Microsoft CEO Steve Ballmer believes the online advertising market will reach $40 billion this year and grow to $80 billion by 2010. Last year, Microsoft earned only $2 billion from it. Google claimed $8 billion. This disparity upsets Ballmer and so he's put his man Kevin Johnson to the task of remedying the situation. Since most of Google's revenues come from search marketing, Johnson's first plan is to acquire more search queries for Microsoft. Hence the bid to acquire Yahoo, or at least its search business. But Johnson knows more search queries for Microsoft won't unseat Google alone, and so his second step is convince advertisers that Google's search advertising isn't worth all the money they spend on it.
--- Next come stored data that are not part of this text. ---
When the reaction Ru(tmm)(CO)3 → Ru(tmm)(CO)2* + CO (Ru(tmm)(CO)3 = tricarbonyl(trimethylenemethane)ruthenium) at a full inhibitor layer of benzotriazole (bound by benzotriazole + NH2* → C6H4N3* + NH3; 3.4 per nm²) on amorphous Si3N4 with 4.3 NH2 and 4.3 NH per nm² (1.16 nm² cell) is calculated with optB88-vdW//r²SCAN+rVV10 (remark: not checked against measurements; from a constrained structure, not a true saddle; its edge-sharing tetrahedra may be unusually reactive; one patch of a glass that a learned potential made; the slab has a lower form), the ETS relative to the separated reactants is 2.81 eV, the activation barrier from the adsorbed state is 3.59 eV and the shift of the transition-state energy by the inhibitor, inhibited less uninhibited surface, each at its best site is 2.10 eV.
We ran PBEsol on Sn/Ir(111) surface alloy with 0.25 ML Sn in the top layer (remark: the added element's arrangement is assumed) and found that its E_vac − EF is 4.82 eV.
We ran LAK on r²SCAN geometries on an O atom (bonded to 2 In and 1 Ga; 3.25 Å from the defect) at an O vacancy (charge 0; the missing O was bonded to 2 In, 1 Ga and 1 Zn; nearest metals Ga at 1.4 Å, In at 2.0 Å, Zn at 2.5 Å, In at 2.7 Å and Zn at 3.2 Å) in a-InGaZnO₄ (remark: such values missed their lab check; a learned potential made the glass) and found that its ¹⁷O quadrupolar coupling constant C_Q is 5.51 MHz.
We ran a mean-field microkinetic model on rev-vdW-DF2 (worse than guessing on published processes) on thermal ALD of IrSi on Si-terminated IrSi(011) (axes b < a < c) from IrCl(CO)3, then SiH4, then H2 (doses: 10 Pa for 2 s then 100 Pa for 10 s then 100 Pa for 10 s, with 5 s purges) (remark: this model missed its lab check; growth from the precursor alone may be false; the model has no sink for the precursor's carbon, so any that stays limits growth; some by-products' volatility is assumed; self-limited growth, off the film's composition) and found that its net Ir loading per cycle at T = 300 °C is 7.6 atoms/nm² and its net Si loading per cycle at T = 300 °C is 13 atoms/nm².
We ran r2SCAN on an Oᵢ center in AlIr [Pm3̄m] (p(O₂) = 1 bar, compound formation neglected) (remark: not checked against measurements; the real crystal is probably full of vacancies, unlike this ideal one) and found that its log₁₀ ceq (dissolved O atoms per host atom, T = 100 °C) is -19.0, its log₁₀ ceq (dissolved O atoms per host atom, T = 400 °C) is -12.4 and its log₁₀ ceq (dissolved O atoms per host atom, T = 800 °C) is -9.3.
When SiCl₂N(CH₃)₂(ads) → SiClN(CH₃)₂(ads) + Cl(ads) on Si-terminated RhSi(011) (MnP type, axes b < a < c) is calculated with harmonic transition-state theory on r²SCAN+rVV10//rev-vdW-DF2 (remark: the same calculation in rev-vdW-DF2 missed its lab check on barriers), the decadic logarithm of the forward rate coefficient in s⁻¹ at 200 °C is 9.6, the decadic logarithm of the forward rate coefficient in s⁻¹ at 300 °C is 10.2, the decadic logarithm of the forward rate coefficient in s⁻¹ at 400 °C is 10.6 and the log10 kb (s⁻¹ per site, unit coverages) at 300 °C is 6.4.
We ran ωB97M-V/SMD//B3LYP-D4 with no outer waters on the aqueous conversion of [In(C4H4O5)(H2O)3]⁺ (octahedral, singlet, ligand bound by 1 alcohol OH and 2 carboxyl O, protonated at coordinated alcohol O) to [In(C4H5O5)(OH)(H2O)4]⁺ (octahedral, singlet, ligand bound by 1 carboxyl O, protonated at alcohol O and carboxyl O) (balanced by liquid water; ligand, in any protonation state: L-malate) (remark: not checked against measurements) and found that its standard Gibbs energy change (ΔG°, 25 °C) is 26.1 kJ/mol.
We ran PBE0-D3(BJ)//ωB97X-D3(BJ) on the electron-induced cleavage of a free FeH₂(CO)₄ molecule into neutral FeH₂(CO)₃, the CO⁺ fragment ion and 2 outgoing electrons (remark: not checked against measurements) and found that its thermodynamic threshold (T = 0 K) is 15.98 eV.
We ran r²SCAN+rVV10 on wurtzite AlN with Zn on 8.33% of the cation sites and Ti on 8.33% of the cation sites ((0001) film at +2% biaxial strain, one quasi-random Al40Zn4Ti4N48 cell) (remark: not checked against measurements) and found that its ε⊥^S (static, E ⊥ c) is 9.15 and its clamped static relative permittivity along the c axis is 12.33.
When electron-impact ion-pair formation from gas-phase SiH₃(CF₃) giving rearranged SiH₂(CF₃)⁺ and H⁻ is calculated with PBE0-D3(BJ)//ωB97X-D3(BJ) (remark: not checked against measurements), the thermodynamic threshold (T = 0 K) is 10.05 eV.
When anatase TiO2 with 1 Ba for Ti and 2 F for O in 8 formula units (lowest arrangement found, stress-free) is calculated with PBEsol (remark: the same calculation in r2SCAN+rVV10 missed its lab check; the rutile cell is partly reconstructed; these methods wrongly put other TiO2 phases below rutile), the ΔE vs. rutile is -144.4 meV per formula unit.
When dimethylbis(methylcyclopentadienyl)hafnium adsorbed on a full inhibitor layer of aniline (bound by aniline → C6H6N* + ½ H2; 2.0 per nm²), less one molecule per cell, on bare W(110) slab (1.48 nm² periodic slab model) is calculated with transition-state theory on optB88-vdW//r²SCAN+rVV10 (remark: not checked against measurements; with estimated vibrations), the Arrhenius activation energy for molecular desorption (250 °C) is 1.01 eV, the 150 °C rate constant for desorption as the intact molecule, as log10(k/s⁻¹) is 8.1, the 250 °C rate constant for desorption as the intact molecule, as log10(k/s⁻¹) is 10.4 and the 350 °C rate constant for desorption as the intact molecule, as log10(k/s⁻¹) is 12.0.
When the gas-phase ion-pair formation e⁻ + B(allyl)Me2 → B(allyl)Me⁺ + CH3⁻ + e⁻ is calculated with ωB97M-V//ωB97X-D3(BJ) (remark: not checked against measurements), the thermodynamic threshold (T = 0 K) is 10.24 eV.
We ran PBEsol on Ru-site S at the [11̄0] symmetric tilt Σ3 (111) grain boundary in CsCl-type RuAl (one solute per 0.62 nm² of boundary area) (remark: not checked against measurements; the fracture surfaces are metastable) and found that its Rice-Wang ΔW_sep per solute, most favorable free-surface site on either side of the fracture (< 0 embrittling) is -2.72 eV.
When the P(C)-N(C) complex in 4H-carborundum (4H polytype, charge +1, spin 1/2, on the hexagonal site of C and the hexagonal site of C, about C1 symmetry, nucleus: C with 4 Si at 1.85 to 1.89 Å, 1.85 Å from the atom with the most spin) is calculated with HSE06 (remark: sensitive to the k-mesh), the smallest-magnitude principal component of the carbon-13 HFC tensor is 53.7 MHz, the intermediate-magnitude principal value of the ¹³C hyperfine tensor is 54.4 MHz, the largest-magnitude principal value of the ¹³C hyperfine tensor is 60.5 MHz and the core spin-polarisation contribution to the ¹³C Fermi contact term is -0.25 MHz.
We ran r²SCAN+rVV10 on the reaction Ga-O + H2O → Ga-OH + H-O of one molecule with one Ga-O bond in Ga₂O₃ (amorphous) (single site chosen for a low-energy product: bond length 1.79 Å, Ga under attack with 4 O neighbors, departing O with 2 Ga neighbors and a bond angle of 103°) (remark: barely checked against measurements; a learned potential made the glass; other bonds change too; probably about 0.2 eV too low, to judge by coupled cluster on molecules; the search is unsure in glasses with a metal; includes the molecule's move from another atom, where it may react more easily; the attacked bond doesn't fully break) and found that its ΔE‡ relative to the molecule's lowest minimum beside the bond is 0.62 eV.
When Rh(211) with adsorbed SiCl₄ is calculated with detailed balance with unit sticking on rev-vdW-DF2 (remark: this method missed its lab check on binding energies), the log10 k_des (s⁻¹) at 200 °C is 7.6, the log10 k_des (s⁻¹) at 300 °C is 9.0 and the log10 k_des (s⁻¹) at 400 °C is 9.9.
We ran transition-state theory on optB88-vdW//r²SCAN+rVV10 on the reaction [C10H22Si]H* + RuO4 → [C10H22Si]ORuO2(OH)* at a full inhibitor layer of (dimethylamino)dimethyl(octyl)silane (bound by SiMe2(nOct)(NMe2) + H* → SiC10H23* + C2H7N; 0.7 per nm²) on methyl-terminated amorphous SiO₂ with residual OH (2.8 Si-CH₃ and 1.4 OH per nm²), a model of SiOCH (at a gas pressure of 10 Pa, in a 1.45 nm² simulation cell) (remark: not checked against measurements; one patch of a glass that a learned potential made; the product can fall back, so it assumes a further step that takes 1 s; the slab may have a lower form; with estimated vibrations) and found that its log10(r_net / s⁻¹) per site at 150 °C, competing reactions neglected is -4.6, its log10(r_net / s⁻¹) per site at 250 °C, competing reactions neglected is -6.1 and its log10(r_net / s⁻¹) per site at 350 °C, competing reactions neglected is -7.2.
When a Cl atom (bonded to 3 Mo of the surface) of reacted MoCl5 (split into Cl4Mo (on Mo and O) and Cl (on Mo)) on Mo(110) slab with a p(2×1) array of O adatoms in threefold-coordinated hollows (½ monolayer) (0.89 nm⁻² coverage) is calculated with RPBE ΔSCF on r²SCAN+rVV10 geometries (remark: not checked against measurements; other products may be lower), the Cl 2p3/2 binding energy shift relative to Cl bonded to H in gas-phase HCl (work function of the adsorbate-free surface added) is -3.56 eV.
When the gas-phase ion-pair formation e⁻ + AsMe2(NCO) → AsMe2⁺ + NCO⁻ + e⁻ is calculated with ωB97M-V//ωB97X-D3(BJ) (remark: not checked against measurements), the thermodynamic threshold (T = 0 K) is 7.76 eV.
We ran rev-vdW-DF2//r²SCAN+rVV10 on the reaction HF(g) → HF(surface, split or whole) on hydroxylated (111) surface of MgO bearing 13.1 bridging OH groups per nm², following uptake of 4.4 HF molecules per nm² (in-plane supercell area: 0.92 nm2) (remark: not checked against measurements; a rebuilt layer, which a real surface needn't reach) and found that its ΔEr averaged over coverage from 0 to this value is -1.48 eV and its mean energy change of the reaction on going from 2.2 nm⁻² to this coverage is -1.51 eV.
When a Se(N) center in h-boron nitride is calculated with DD-RSH-CAM (remark: this method missed its lab check), the maximum stable charge state, q_max is 1 e and the lowest stable charge state is -1 e.
We ran rev-vdW-DF2 on SiCl₃F adsorbate on Ni-terminated δ-Ni₂Si(100) (lattice axes b < a < c) (remark: this method missed its lab check on binding energies) and found that its adsorption free energy in the harmonic approximation at 200 °C and 10 Pa is 0.39 eV, its adsorption free energy in the harmonic approximation at 300 °C and 10 Pa is 0.64 eV and its adsorption free energy in the harmonic approximation at 400 °C and 10 Pa is 0.89 eV.
We ran r²SCAN+rVV10 on rock salt-type Ga₀.₇₅Sc₀.₂₅N:Al (50% of cations) (zero external stress, random alloy modelled by one Al₂₄Sc₁₂Ga₁₂N₄₈ SQS) and found that its effective coordination number of nitrogen is 5.8 and its mean N bond length is 2.096 Å.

To make that argument, Johnson will rely on a tool Microsoft acquired when it purchased aQuantive last year: engagement mapping, a system that will tell vendors which ads consumers saw on the Web before they purchased a product.

The idea is that engagement mapping will convince advertisers that the ads consumers saw before they searched actually led to the purchase of their products, not the search ad that took the consumer to the vendor's online store. "We think paid search is getting more credit than it deserves," Johnson told Fortune. He hopes engagement mapping will convince advertisers to spend less on search and more on types of advertising Google doesn't have completely locked up.

This is a misconception of what search advertising is. It's not "brand advertising" meant to convince consumers to purchase a product. It's a way to make sure a product is highly visible when consumers are looking for it, no matter how they decided to look for it. If a series of ads on content sites convinced a consumer to purchase a product, that product's vendor better be the top search ad when that convinced consumer goes searching for it.

The good news? Engagement mapping — an effective way to tell how well a brand advertising campaign is working — won't erode the power of search, but it will take money from less measurable TV, radio and print advertising. The bad news? From the top, Microsoft may be too obsessed with Google to notice.